If you’re anything like me, you have a million things to do on any given day. You’re taking care of people, you may have a house to run, you might have a job. As with just about any other person in the modern world, you are probably short on time. Asking more from yourself on top of all of this might seem crazy, and you may be hesitant to try. Fair enough, I say, but hear me out.
Have you ever heard someone say “work smarter not harder”?
This is one of those things that you’ve probably heard a thousand times, but have you ever really explored what it means? Working smarter instead of pushing yourself harder is simply aiming for maximum efficiency in your work. It’s streamlining your work process and your priorities so that you can achieve more in the same amount of time.
Working harder doesn’t work if you’re already working as hard as you can.

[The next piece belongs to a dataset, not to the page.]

Simulation summary

Within DFT (PBEsol), Al2GaPAs2 [Cm, #8] (-2.25% equibiaxial strain in (001), other strain components zero) is found to have a mean electron effective mass of 0.32 m_e.
Ti2ZrPb3O9 [P4mm, #99] was studied in DFT (PBEsol), where its mean electron effective mass equals 0.80 m_e.
Within WC, Li2VNbO6 [Fm-3m] (remark: doubtful) is found to have a mean electron effective mass of 0.37 m_e.
W2S3Se [P3m1, #156] (+2% uniaxial strain parallel to [11-20]) was studied in GLLB-SC (remark: doubtful), where its mean electron effective mass equals 0.44 m_e.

As humans, we have limitations. Some of those are because of reasons like health, energy, stamina. Other people or responsibilities may impose limits upon us. We may only have a set amount of time that we can work as a result. Now sure, you can run around trying to work as quickly as possible and keep pushing yourself to do more, but what is going to happen eventually? You will exhaust yourself, and that will most likely set you into a bad cycle. Many people find they push too hard, tire themselves out, crash into inactivity, feel guilty and then start pushing themselves too hard again. It’s like trying to get somewhere by stalling and restarting your car over and over and over; not a very efficient way to get where you’re going.

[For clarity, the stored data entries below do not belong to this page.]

Calculated properties

Crystal & Space group & Case & Functional & Remark & Volume [Å3/atom] & experiment \\
\hline
scandium thallium boride (Sc3TlB) & Pm-3m & at 6 GPa & PBEsol & - & 18.7 & Sc3TlB (Pm-3m) at ambient pressure: volume 18.47 Å³/atom (diffraction) \\
magnesium bismuth titanium oxide (MgBi2TiO6) & R-3 & +1.5% biaxial strain in the (0001) plane & SevenNet-0+D3(BJ) (machine-learned potential) & - & 12.6 & - \\
NiPd intermetallic & R-3m & - & PBEsol & - & 12.7 & - \\
WMo & P21/m & - & BLYP & - & 16.6 & - \\
barium zirconium titanium oxide (Ba3Zr2TiO9) & P4/mmm & - & rigid-ion Morse (force field) & - & 14.2 & - \\
lithium copper sulfide (LiCuS) & F-43m & at 8 GPa & PBEsol & - & 12.6 & - \\
VP2O7 & P21/c & -2.4% biaxial strain in the (001) plane & PET-OMat-S (machine-learned potential) & - & 13.0 & unstrained VP2O7 (P21): volume 12.38 Å³/atom (diffraction) \\
antiperovskite Sc3InN & Pm-3m & -0.5% biaxial strain in the (001) plane & PBEsol & - & 17.1 & unstrained Sc3InN (Pm-3m): volume 17.60 Å³/atom (diffraction) \\
NbMoS2Se2 & R3m & - & PBE+D3(BJ) & - & 18.9 & - \\
HfVNbS6 & P3m1 & - & PBE+D3(BJ) & - & 18.7 & - \\
Sn6SiO8 & P63mc & -1.6% biaxial strain in the (0001) plane & SevenNet-l3i5 (machine-learned potential) & - & 18.7 & unstrained Sn6SiO8 (P63mc): volume 18.77 Å³/atom (diffraction) \\
lanthanum platinum oxide (La2PtO4) & I4/mmm & at 2 GPa & PET-OMat-S (machine-learned potential) & - & 15.0 & - \\
ScTaO4 & Cmc21 & at 10 GPa & r²SCAN & - & 11.8 & - \\
beryllium (Be) & P6_3/mmc & - & PBEsol & - & 7.8 & volume 8.11 Å³/atom (diffraction) \\
strontium manganese zinc antimonide (SrMnZnSb2) & Pnma & - & PBE & - & 26.9 & - \\
lanthanum iron aluminum oxide (La2FeAlO6) & Fm-3m & at 6 GPa & PBE+U & doubtful & 11.3 & - \\
Os2CdZn4Ga & R-3m & - & LDA & - & 13.8 & - \\
scandium indium gallium selenide (Sc2InGaSe6) & R3 & - & PBEsol & - & 23.5 & - \\
MgS & P63mc & -1.5% biaxial strain in the (11-20) plane & PET-MAD-S 1.6+D3(BJ) (machine-learned potential) & - & 22.0 & unstrained MgS (Fm-3m): volume 17.61 Å³/atom (diffraction) \\
hafnium zirconium titanium nitride (HfZr2Ti2N5) & R-3m & -2% uniaxial strain along [0001] & PET-OMAD-S (machine-learned potential) & - & 10.6 & - \\
HgNBr & P2_1/c & at 4 GPa & PET-OMAD-S (machine-learned potential) & - & 22.9 & - \\
V2STe2 & P-6m2 & spins ferromagnetic & PBEsol & - & 21.3 & - \\
tin germanide (Sn5Ge3) & P-43m & -1.2% biaxial strain in the (001) plane & PBE & - & 31.5 & - \\
Sn2ScTaO6 & Fm-3m & - & PBEsol & - & 13.2 & - \\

It can be tempting to start expecting less of your quality of work in order to cut down on the time and effort you’re exerting, but cutting corners is seldom a good idea either. Most of us know how it feels when we are on the receiving end of work that has not been done properly. It does not feel good to the recipient of the work, but in fact it also usually feels equally bad to the person performing the work. You want to find the satisfaction of work well done, and cutting corners will not produce work that meets your exacting standards.

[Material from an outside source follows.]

Within HSE06, delafossite silver indium oxide (-3% uniaxial strain along [11-20]) is found to have an atomic volume of 14.6 Å³/atom. As measured, unstrained AgInO2 (R-3m) has a volume of 14.63 Å³/atom (diffraction).
Within GAM, SnSe2 (tin diselenide) (I-42d) (-4.5% uniaxial strain along [110]) is found to have an atomic volume of 34.8 Å³/atom. Experimentally, unstrained SnSe2 (P-3m1) has a volume of 25.73 Å³/atom (diffraction).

Working smarter requires a total mindset change.
You need a clear vision of what you’re trying to achieve, and I’m talking end term goals here. What are the things that are most important to you? What things are you going to look back on when you’re in your golden years? Where do you hope you will be? What will you be doing? What will you have achieved? Everything you do today points forward to your end term goals. Your end term goals define your path, and once you have a clear picture of those goals you can start crafting your way forward with confidence.
With your vision clearly in view, see where you can simplify and pare things down.
Once you’ve considered your end term goals, you’ll be seeing more clearly. If you have a clear vision, you’re in a better position to be able to recognise and start removing things that are obstacles on your path. For example, my end term goals involve having raised good, productive, loving and healthy human beings and with that goal firmly in mind I am able to trim away things that are not going to lead to that achievement. This thought allows me to begin simplifying the way I’m feeding, clothing and caring for my children. I am empowered to trim away many things that society may expect for my children, but which as a parent I know will not actually help them to become good adults. Because any simplification saves time, this eases my workload considerably.
Keep in mind your true priorities.
Whatever your responsibilities are, to the extent that you’re able, make an effort to prioritise your work so that you are hitting the most important things with the most consistency. Prioritising allows you to make progress in the areas that are most important to you, even if you’re unable to perform all of your tasks every day.
Now, it is true that we don’t always run according to just our own personal priorities. As adults, especially women, we often have to contend with others’ expectations and priorities for us. You may have taken on the responsibility of being a homemaker, for example, but your husband might have a different idea of what that means than you do. Sometimes we are free to define our own responsibilities, but more often we have to honour the wishes of our loved ones as well. In such a case we have to take extra care to systemise these tasks so that they take as little of our time as possible.
One thing I find very useful when I have a full day of work planned is to alternate the type of work I’m doing across the day. If I am doing a mix of active, physical work, creative work and brain work, I will take 15 or 30 minutes intervals alternating each type. I find that this keeps me from becoming quite as fatigued as I would otherwise. While I’m doing physical work (housework, generally) my brain is getting some down time. While I’m in the office paying bills, I’m generally sitting comfortably, so my body is getting a rest. This dovetailing is a useful means of doing two things at the same time – resting from one mode of work while you are engaged in another mode of work.
What we’re really trying to achieve by working smarter instead of working harder is improving productivity. Increasing efficiency is very important to this process, but it can’t help you if you haven’t already made a commitment to yourself to show up to the work table every day. So that’s my final word of advice here today: be present and ready to do the work. You have a vision and a pathway in view, but you have to commit yourself to walking it and staying on it. Once you do, you will see that many things begin to fall into place.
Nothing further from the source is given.